I would like to ask you something that is really difficult to evaluate from my armchair perspective - I have often heard that the sheer volume of the x86 ISA, the "accumulated cruft", would make designing new x86 cores require more work/time/expense/debugging than designing, say a pure 64-bit ARM8 core.
It sounds plausible, but - by how much? Enough that it significantly affects decision to product cycle time, or can it be compensated by hiring more people? Does it have any specific consequences you’d like to mention, (apart from the more formal consequences of dependencies you’ve already discussed)?
x86 is particularly tricky because, at least for 32-bit code, you can do things like programmatically modify the instruction stream. Lots of weird things to test.
(for this discussion i am leaving out the issue of whether there are fundamental technical constraints that mean you can never have an x86 chip as good as the best possible RISC chip, and focusing just on the design effort)

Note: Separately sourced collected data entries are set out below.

Simulation summary

crystal  space group  case  theory  result
(100) CoNi<sub>2</sub>Si<sub>6</sub> surface  Immm, orthorhombic  film thickness 3.8 Å  r2SCAN meta-GGA  average nearest-neighbor distance ⟨d<sub>NN</sub>⟩ 2.279 angstrom; slab thickness between the outermost nuclei 2.061 angstrom; minimum nearest-neighbour distance 2.271 angstrom
(10-11) GeBi<sub>2</sub>Se<sub>2</sub>Te<sub>2</sub> surface  R-3m, rhombohedral  film thickness 3.6 Å  DFT (PBEsol)  average nearest-neighbor distance ⟨d<sub>NN</sub>⟩ 2.764 angstrom; slab thickness between the outermost nuclei 2.327 angstrom; minimum nearest-neighbour distance 2.625 angstrom
(010) ScVB<sub>2</sub> surface  P2<sub>1</sub>/m, monoclinic  film thickness 4.6 Å  DFT (PBEsol)  average nearest-neighbor distance ⟨d<sub>NN</sub>⟩ 1.985 angstrom; slab thickness between the outermost nuclei 3.716 angstrom; minimum nearest-neighbour distance 1.675 angstrom
(100) HfPtGe<sub>2</sub> surface  Pmn2<sub>1</sub>, orthorhombic  film thickness 5.7 Å  DFT (PBEsol)  average nearest-neighbor distance ⟨d<sub>NN</sub>⟩ 2.591 angstrom; slab thickness between the outermost nuclei 4.440 angstrom; minimum nearest-neighbour distance 2.403 angstrom
ReMoW<sub>2</sub>S<sub>8</sub>  -  isolated sheet  DFT (PBEsol)  average nearest-neighbor distance ⟨d<sub>NN</sub>⟩ 2.386 angstrom; z<sub>max</sub> − z<sub>min</sub> of the atomic positions 3.281 angstrom; a 6.244 angstrom; unit-cell parameter b 10.90 angstrom; mean nearest-neighbour (NN) distance of molybdenum for a coordination number of 6 2.393 angstrom; mean nearest-neighbour (NN) distance of rhenium for a coordination number of 6 2.388 angstrom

From the point of view of design, the design of some blocks is about the same complexity - an ALU is an ALU. Some ALUs have to deal with things like square root and others don’t, but that’s the case both for x86 and non-x86. Other blocks, like the instruction decoder, are much more complex in x86, but that can be compensated for by having more designers. At the chip level, x86 will impose tougher constraints between blocks - lots of extra control signals, tags, etc. that have to be sent around the chip and make it from place to place in time. This can cause timing issues that result in a slower chip. But every chip has its own quirks that can do the same thing. Based on personal experience, I feel like it is harder to solve this on x86, but your mileage may vary. (My first experience with x86 was trying to speed up an existing design by squashing some of those paths. It took me 6 months, but I got it to the point where our next chip could be 20% faster. At the time I was cursing x86 a lot, because when I had to do the same thing on a PowerPC chip it was a heck of a lot easier. But some of that was likely just the design style of the blocks I inherited.)